August 5th, 2016
Jeff Sossamon, 573-882-3346, email@example.com
The views and opinions expressed in this “for expert comment” release are based on research and/or opinions of the researcher(s) and/or faculty member(s) and do not reflect the University’s official stance.
COLUMBIA, Mo. – Over the past week, Americans have seen a growing rift in the Republican Party. In an election cycle filled with conflict, within and between political parties, voters are left wondering when the “crisis” will end. Experts from the University of Missouri put the election in context and provide insight into how the growing rift in the Republican Party and the perceived trust issues for Hillary Clinton will play out in November.

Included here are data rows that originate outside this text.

PBE0 gives SnAs₄O₁₂ (No. 60) an Eg (PBE0) of 5.07 eV.

PBEsol+U predicts that Nb₂LiO₅ (No. 2) has a static dielectric constant κ of 29.1.

r²SCAN+U gives PaFe₃O₈ (No. 8) a formation energy from the elements of -2.05 eV per atom.

HSE06 hybrid DFT predicts that Cd2Ta2O7 (Fd-3m) has an ε∞ of 4.71, a lowest optical phonon frequency at Γ of 40 cm⁻¹ and a highest optical phonon frequency for q → 0 including the nonanalytic term of 932 cm⁻¹.

G0W0@r²SCAN (with r²SCAN's spin-orbit coupling added) predicts that BaSn3O4 (P-62c) has a theoretical lowest direct G₀W₀ quasiparticle gap including SOC of 3.10 eV and a lowest direct bandgap relative to the fundamental bandgap (one-shot GW with spin-orbit interaction) of 0.00 eV.

HSE06 hybrid DFT gives M-yttrium tantalate (No. 15) an average volume per atom of 12.2 Å^3/atom. In the lab, YTaO4 (P2/c) shows a volume of 12.22 Å³/atom (diffraction).

Ziman's formula (on r²SCAN's electron-phonon coupling, with PBEsol's spin-orbit correction) gives In₄IrCa (No. 51) a (1/ρ)(dρ/dT) of the phonon-limited resistivity at room temperature in r2SCAN with any SOC correction of 0.347 % per K.

r2SCAN meta-GGA predicts that Sn₂MnCdO₆ (No. 146) has a calculated density of 6.66 g/cm³, an energy relative to competing phases of 26 meV/atom and an E_coh per atom of 4.54 eV per atom.

DFT (PBEsol) gives Sr2Cu2In (Immm) an average volume per atom of 24.6 Å^3/atom.

r2SCAN meta-GGA predicts that K2Mn3S4 (P2/c) has a calculated density of 2.92 g/cm³, an energy relative to competing phases of -47 meV/atom and an E_coh per atom of 3.87 eV per atom. When K2Mn3S4 (orthorhombic) is measured, the density is 2.85 g/cm³ (single crystal, pycnometry).

r2SCAN meta-GGA gives W₂Ta (No. 139) a total magnetic moment per atom of 0.00 μB per atom.

r2SCAN meta-GGA gives the Co₂Fe₁₅Dy₂C (111) surface (No. 12) a γ_surf of 2.06 J m-2.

Computed values

bare Ru(0001), reaction MoCl3* → MoCl2* + Cl* (further dissociation; following MoCl5 → MoCl4* + Cl* and then MoCl4* → MoCl3* + Cl*; the grafted Mo is bonded to four Ru of the surface), 1.01 nm² cell / RPBE//r2SCAN+rVV10 (remark: not checked against measurements; other bonds change too; the initial surface has a lower form) / reaction energy (ΔE_rxn): -1.34 eV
Simulation summary

| crystal | space group | system | functional | remark | result |
|---|---|---|---|---|---|
| SiGe | Imm2 | +2% (001) biaxial strain, out-of-plane dimension fixed | PBE | - | frequency of the lowest Γ-point optical mode (negative values denote imaginary frequencies) 63.85 cm-1 |
| CaZnSeTe | P3m1 | - | PBEsol | - | density 4.107 g/cm³; average nearest-neighbor distance 2.585 angstrom; a 4.471 angstrom; length of lattice vector c 7.288 angstrom; average distance from the Ca site to its 4 nearest neighbors 2.834 angstrom |
| K4Cl3Br | Pmmm | under biaxial strain of +1.2% in the (010) plane | LDA | - | average volume per atom 25.6 Å³ per atom |
| GaAl7P8 | Pm | - | PET-MAD-S 1.6 (machine-learned potential) | without LO-TO splitting | top zone-centre optical mode 435 cm-1 |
Calculated properties

compound & space group & case & method & shortest Li–N bond length, q = +1 [Å] \\
\hline
Si2CN4 & Aea2 & interstitial Li & DD-RSH-CAM & 2.16 \\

Simulation summary

Within r2SCAN meta-GGA, YbMnSi (space group Pnma) is found to have a mean atomic volume of 19.1 Å³ per atom. Experiment gives it a volume of 17.87 Å³/atom (diffraction).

GGA-PBE gives the neutral Sr vacancy (VSr) in rock-salt strontium monotelluride (Te-rich limit, 32-atom supercell) (remark: doubtful) an E_f of 2.14 eV.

formula	symmetry	method	result
Y4C2Se	R-3m, no. 166	r2SCAN+rVV10	ρλ along the worst axis 301 ×10⁻¹⁶ Ω m²
Fe2IrB	Cmcm	r2SCAN	ρλ along the worst axis 14.8 ×10⁻¹⁶ Ω m²; current spin polarisation P 58 %
ordered BaIn0.75Ga0.25	Pmm2, no. 25	r2SCAN	ρλ along the worst axis 212 ×10⁻¹⁶ Ω m²
La2Co2Ni	C2/m, no. 12	r2SCAN	ρλ along the worst axis 41.6 ×10⁻¹⁶ Ω m²
Ca3MgAu3	Cmcm	r2SCAN	ρλ along the worst axis 30.2 ×10⁻¹⁶ Ω m²
Rh3Sn	P6_3/mmc, no. 194	r2SCAN	ρλ along the worst axis 17.9 ×10⁻¹⁶ Ω m²
TmAgSn	P6_3mc, no. 186	r2SCAN	ρλ along the worst axis 125 ×10⁻¹⁶ Ω m²
Cu3Ag	P2_1/m, no. 11	r2SCAN	ρλ along the worst axis 8.35 ×10⁻¹⁶ Ω m²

DFT results

## magnesium and hafnium co-doped AlN, hexagonal BN-like polymorph with planarity enforced, 8.33% and 8.33% of cation sites respectively, stress-free, one quasi-random Al40Mg4Hf4N48 cell
r2SCAN+rVV10 results
effective coordination number of N: 4.6
mean bond length of N: 1.971 Å

## Mg-Mo co-doped wurtzite AlN with 25% Mg and 8.33% Mo on the cation sites, stress-free, one quasi-random Al32Mg12Mo4N48 cell
r2SCAN+rVV10 results
effective coordination number of N: 3.7
mean bond length of N: 1.914 Å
Computed values

PBEsol run on In2BP3 (I-4m2), uniaxial strain ε = +3% along [001] finished: min. optical phonon freq. at Γ (imag. as negative) = 50.50 cm^-1, κl,avg (300 K) = 14.09 W m⁻¹ K⁻¹, lattice thermal conductivity κ⊥ (normal to c) at 300 K = 15.48 W m⁻¹ K⁻¹, Tr(κL)/3 at 300 K with zero isotopic mass variance = 14.16 W m⁻¹ K⁻¹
First-principles data

When HfZr2AlN [Cmcm] is calculated with AM05 (remark: doubtful: it includes the strain energy of another functional's geometry), the formation energy referenced to the Cmcm phases of Hf3AlN and Zr3AlN is 1.332 meV per atom.

We ran r2SCAN+rVV10 on Au incorporated on the Al sublattice in gamma′-trinickel aluminide (1 out of 8) (remark: doubtful) and found that its M_tot per cell is 8.496 μ_B.

We ran r²SCAN on the (110) surface of HfTi2C2N [I4mm] (8.8 Å film) and found that its mean density of states in a window of roughly ±0.2 eV centred on E_F is 0.225 states/eV per atom.

When a LaFeCN(100) slab [P4/nmm] (3.6 Å thin film) is calculated with PBEsol+DMFT, the maximum long-time d-shell magnetic moment in the paramagnetic phase is 0.767 μ_B and the max. instantaneous d moment is 1.908 μ_B.

We ran r2SCAN+rVV10 on Y4Ni2Ru2Ga [Cm] and found that its mean density of states in a window of roughly ±0.4 eV centred on E_F is 0.691 states/eV per atom.

When Nb substituting for Sb in Cu3SbS4 [Pmn21] (1 in 4) is calculated with r²SCAN, the a-axis length is 7.532 Å, the cell parameter along the b axis is 6.518 Å, the c lattice constant is 6.255 Å, the ⟨d_NN⟩ (dopant site, 4-fold coordination) is 2.323 Å and the atomic volume change ΔΩ/Ω_0 is -0.811 %.

We ran HSE on Pb incorporated on the Ga sublattice (next to 4 As) in GaAlAsSb [R3m] (1 out of 8) and found that its calculated energy of the lowest unoccupied state relative to the highest occupied state is 0.000 eV.

We ran HSE on a (010)-cut slab of Ta3Al (thickness t ≈ 10 Å (ordered-cell indices), In substitution at the outermost Al sites) and found that its work function is 4.7 eV.

We ran r2SCAN+D3(BJ) on Hf2TiSnTe6S2 [P2/m] and found that its density is 6.454 g/cm^3, its average distance from each atom to its closest neighbor is 2.679 Å, its a-axis length is 9.276 Å, its cell parameter along the b axis is 3.830 Å, its c lattice constant is 9.799 Å and its lattice parameter β (conventional cell) is 90.17 degrees.

When Zr4Fe2Pt2Sb3As [C2] is calculated with HSE, the formation energy referenced to the I-42d phases of Zr2FePtSb2 and Zr2FePtAs2 is 15.48 meV per atom.

When Sr6IrRhC6P4N2 [Pm] is calculated with HSE (remark: doubtful: it includes the strain energy of another functional's geometry), the formation energy referenced to the Pm phases of Sr3IrC3P2N and Sr3RhC3P2N is -8.011 meV per atom.

When Sn incorporated on the Ga sublattice in LaRh2GaGe [I4mm] (1 out of 5) is calculated with r2SCAN+D3(BJ)-ATM+SOC, the mean density of states in a window of roughly ±0.4 eV centred on E_F is 0.470 states/eV per atom.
Computed values

Within r²SCAN, the (210) surface plane of LiSbF4 (No. 198) (F (out of SbF2) termination above Sb, F, SbF (out of SbF2) and Li, from the bulk band edges) is found to have a valence band maximum below the vacuum level of 7.6 eV.
Within r²SCAN, the (110) surface of Y2(CN2)3 (C2/m) (ending in CN2 over Y, from the bulk band edges) is found to have a valence band maximum below the vacuum level of 5.9 eV.
Within HSE06, the (101) surface plane of KSmF4 (No. 62) (F termination above half a layer of F, K, half a layer of F and Sm, from the bulk band edges) (remark: 4f levels left out) is found to have a valence band maximum below the vacuum level of 9.3 eV.
The (001) surface plane of BaAu2GeS4 (No. 20) (half a layer of Ba termination above S, from the bulk band edges) was studied in HSE06, where its valence band maximum below the vacuum level equals 4.1 eV.
Within r2SCAN+rVV10, the (010) surface of V2Te9 (C2/c) (ending in 3 Te over 2 Te, from the bulk band edges) is found to have a valence band maximum below the vacuum level of 4.8 eV.
Within HSE06, the (100) surface plane of monoclinic LaTaO4 (No. 14) (O termination above LaO, from the bulk band edges) is found to have a valence band maximum below the vacuum level of 7.0 eV.
Within HSE06, the (0001) surface plane of 1T-VCl2 (Cl termination above V, from the bulk band edges) is found to have a valence band maximum below the vacuum level of 6.5 eV.
The (111) surface of BaZn2Si2O7 (Cmcm) (ending in Ba over 2 O, from the bulk band edges) was studied in HSE06, where its valence band maximum below the vacuum level equals 6.6 eV.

First-principles data

With SevenNet-0+D3(BJ) (machine-learned potential), we obtain for monoclinic BiSbTe3 in No. 12 a volume of 32.5 Å³ per atom.
Calculations on a (0001) film of Si3N4 (about 7 Å thick, with P for the outermost N) with DFT (LDA) yield a mean distance to the closest neighbouring atom of 1.705 angstrom, a thickness excluding van der Waals radii of 8.073 angstrom and a separation between a replacement atom and the closest atom in the rest of the thin film of 2.249 angstrom.
With DFT (PBE), we obtain for a (110)-oriented zinc-blende InBi surface (7.1 Å film) a vacuum work function of 4.18 eV.
With SevenNet-0 (machine-learned potential), we obtain for a neutral Ba vacancy in BaAgAs in P63/mmc (24-atom cell, from the pure elements) a formation energy of 3.13 eV.
Calculations on tetragonal Ti3WCu4 in No. 107 with DFT (PBE) yield a computed electronic band gap of 0.00 eV.
Calculations on the (110) surface of BeOs2Si in Fm-3m (4.1 Å film) with MACE-MPA-0 (machine-learned potential) yield a surface energy of 2.35 J/m².
With DFT (PBEsol), we obtain for Li(Zn) (next to 3 S and 1 Se) in trigonal ordered ZnS0.5Se0.5 in No. 156 (1 in 18) a lattice parameter along the a axis of 3.865 angstrom, a lattice parameter c of 6.408 angstrom, an avg. dopant–NN distance (4 neighbors) of 2.410 angstrom and a volumetric strain based on volume per atom of -0.180 %.
Calculations on a 2D slab of rhombohedral ZnSiCS in No. 160 (3 layers) with PBE+D4 (remark: doubtful) yield a vacuum work function of 3.76 eV.
With DFT (PBE), we obtain for a (11-20)-oriented rhombohedral Al2CS surface in No. 160 (5.1 Å film) (remark: doubtful: it includes the strain energy of another functional's geometry) a surface energy of 0.89 J/m².
With DFT (PBE), we obtain for neutral F(i) in hexagonal InAlO3 in No. 194 (30-atom cell) a total spin moment per cell of 1 Bohr magnetons and a largest local spin magnetic moment μ_spin of 0.175 Bohr magnetons.
With DFT (PBEsol), we obtain for neutral N(C) (next to 2 Nb and 4 Ti) in orthorhombic Ti2NbCN2 in No. 38 (24-atom cell, from the pure elements) (remark: doubtful: it relaxed to a cell whose proportions differ from the given one's by over 8%) a formation energy of -1.60 eV.
With DFT (PBEsol), we obtain for Ga(Ti) (site 1 of 3) in monoclinic ordered Zr0.25Ti0.75O2 in No. 6 (1 in 6) a total spin moment per cell of 0.999 Bohr magnetons and a largest local spin magnetic moment μ_spin of 0.154 Bohr magnetons.
With r²SCAN+rVV10, we obtain for orthorhombic ordered InTe0.5Se0.5 in No. 31 a computed largest gap near EF of 0.697 eV and a computed E_LUMO − E_HOMO of 0.697 eV.
Calculations on a (100) thin film of WGeSi (about 8 Å thick, with C for the outermost Ge) with DFT (PBEsol) yield an electronic density of states near the Fermi level (within about 0.2 eV) of 0.488 states/eV per atom.
With DFT (PBEsol), we obtain for a (100)-oriented monoclinic TiZnTe4 surface in No. 10 (5.9 Å film) a vacuum work function of 5.18 eV.
With DFT (PBEsol), we obtain for a (100)-oriented monoclinic ordered Pt2Ge0.5Si0.5 surface in No. 12 (10.0 Å film) an electronic density of states near the Fermi level (within about 0.2 eV) of 0.285 states/eV per atom.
## RhGeTe3 in R-3, interstitial H, in the growth that favours it most
r2SCAN+rVV10 with HSE06 band edges results
formation energy ΔE<sub>f</sub> with the Fermi level at the center of the bandgap: 1.65 eV

## LuNi<sub>0.25</sub>Cr<sub>0.75</sub>O<sub>3</sub> in No. 62, random solid solution
r2SCAN+U results
average magnitude of the local Cr spin moment (atomic spheres): 2.29 μB
average magnitude of the local Ni spin moment (atomic spheres): 1.48 μB

## Al1 Si1 Sr1 (0001) surface in No. 187, top layer a half layer of Sr, then AlSi
r²SCAN results
γ<sub>surf</sub>: 1.04 J m-2

## VRu2Ir in P1, (001) surface, ending in 2 Ru over V
r²SCAN results
workfunction: 4.75 eV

crystal	symmetry	theory	calculated bandgap [eV]	lab value
yttrium sulfide Y2S3	Pnma, orthorhombic	HSE06	1.42	Y2S3 (monoclinic, P21/m): band gap = 2.58 eV
ordered HfSnSe2.5S0.5	Pmn21, orthorhombic	HSE06+D3	1.23	-
copper titanium selenide Cu4TiSe4	P-43m, cubic	HSE06+D3	2.18	smallest direct gap = 1.35 eV (cubic, Cu-disordered, powder, UV-Vis spectrophotometry)
B3O4NH2	C2, monoclinic	HSE06	9.15	-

Calculated properties

1. AgAlS2 (silver aluminum sulfide) (space group R3m, #160): vdW-DF-C09 (remark: doubtful: it includes the strain energy of another functional's geometry) E_f -0.85 eV atom⁻¹
2. Sn2Pt5Ag5 (space group Pmmm, #47): GGA-PBEsol E_f -0.13 eV atom⁻¹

formula, space group, case, functional, remark, top zone-centre optical mode [1/cm]
ZrSe5, Cmcm, -2.4% uniaxial strain along [001], PET-OMAD-S+D3(BJ) (machine-learned potential), without LO-TO splitting, 300
Ca2Rh3As, R-3m, +1% biaxial strain in the (0001) plane, DFT (PBEsol), without LO-TO splitting, 268
B2PN, I-42d, -, r2SCAN meta-GGA, without LO-TO splitting, 930
Cs3F2Cl, P-3m1, -, DFT (PBEsol), without LO-TO splitting, 202
HfSeH2, Pmn21, -, DFT (PBEsol), without LO-TO splitting, 1409
Al8NiNb2, P4/mmm, -, DFT (PBEsol), without LO-TO splitting, 371
Zr2HfSiC4, P3m1, -1.5% biaxial strain in the (11-20) plane, DFT (PBEsol), without LO-TO splitting, 766
Bi2Pt2Pd, R-3m, +2% biaxial strain in the (0001) plane, HSE06 hybrid DFT, without LO-TO splitting, 168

“It is safe to say that American democracy is experiencing a period of crisis,” said Alasdair Roberts, professor of public affairs in the Truman School of Public Affairs. “Americans are questioning the paradigm of small government and free markets that dominated the last three decades. But no one really knows what paradigm should come next. This crisis of ideas helps to explain conflicts in both the Republican and Democratic parties. We will continue to see a rift within and between parties until a new generation of politicians emerges who think and speak differently about challenges and solutions.”
“A big question for a divided Republicans party is how this will affect ‘down ballot’ voting, or those statewide or local races that are further down on the electoral ballot,” said Mitchell McKinney, professor of political communication, and a nationally and internationally recognized scholar of presidential debates. “If it looks as if Trump might become a ‘drag’ on down ballot races — the opposite of coattails — we may see these down ballot Republican candidates in statewide and local races begin to split from him. It will be interesting to see if these candidates begin to decline appearances with Trump on the campaign trail and whether Hillary Clinton decides to use these ‘no shows’ as fodder to appeal to independents and even Republicans who are dissatisfied with Trump.”
Roberts is a Fellow of the U.S. National Academy of Public Administration and co-editor of Governance, a leading scholarly journal in the fields of political science and public administration. His book, “Four Crises of American Democracy” will be published in January.
McKinney is director of the Political Communication Institute at MU (http://pci.missouri.edu). His research has focused particular attention on presidential primary debates, with his analysis indicating that a candidate’s debate performance at this formative stage of the campaign can greatly enhance – or hinder – one’s ability to emerge as the eventual winner.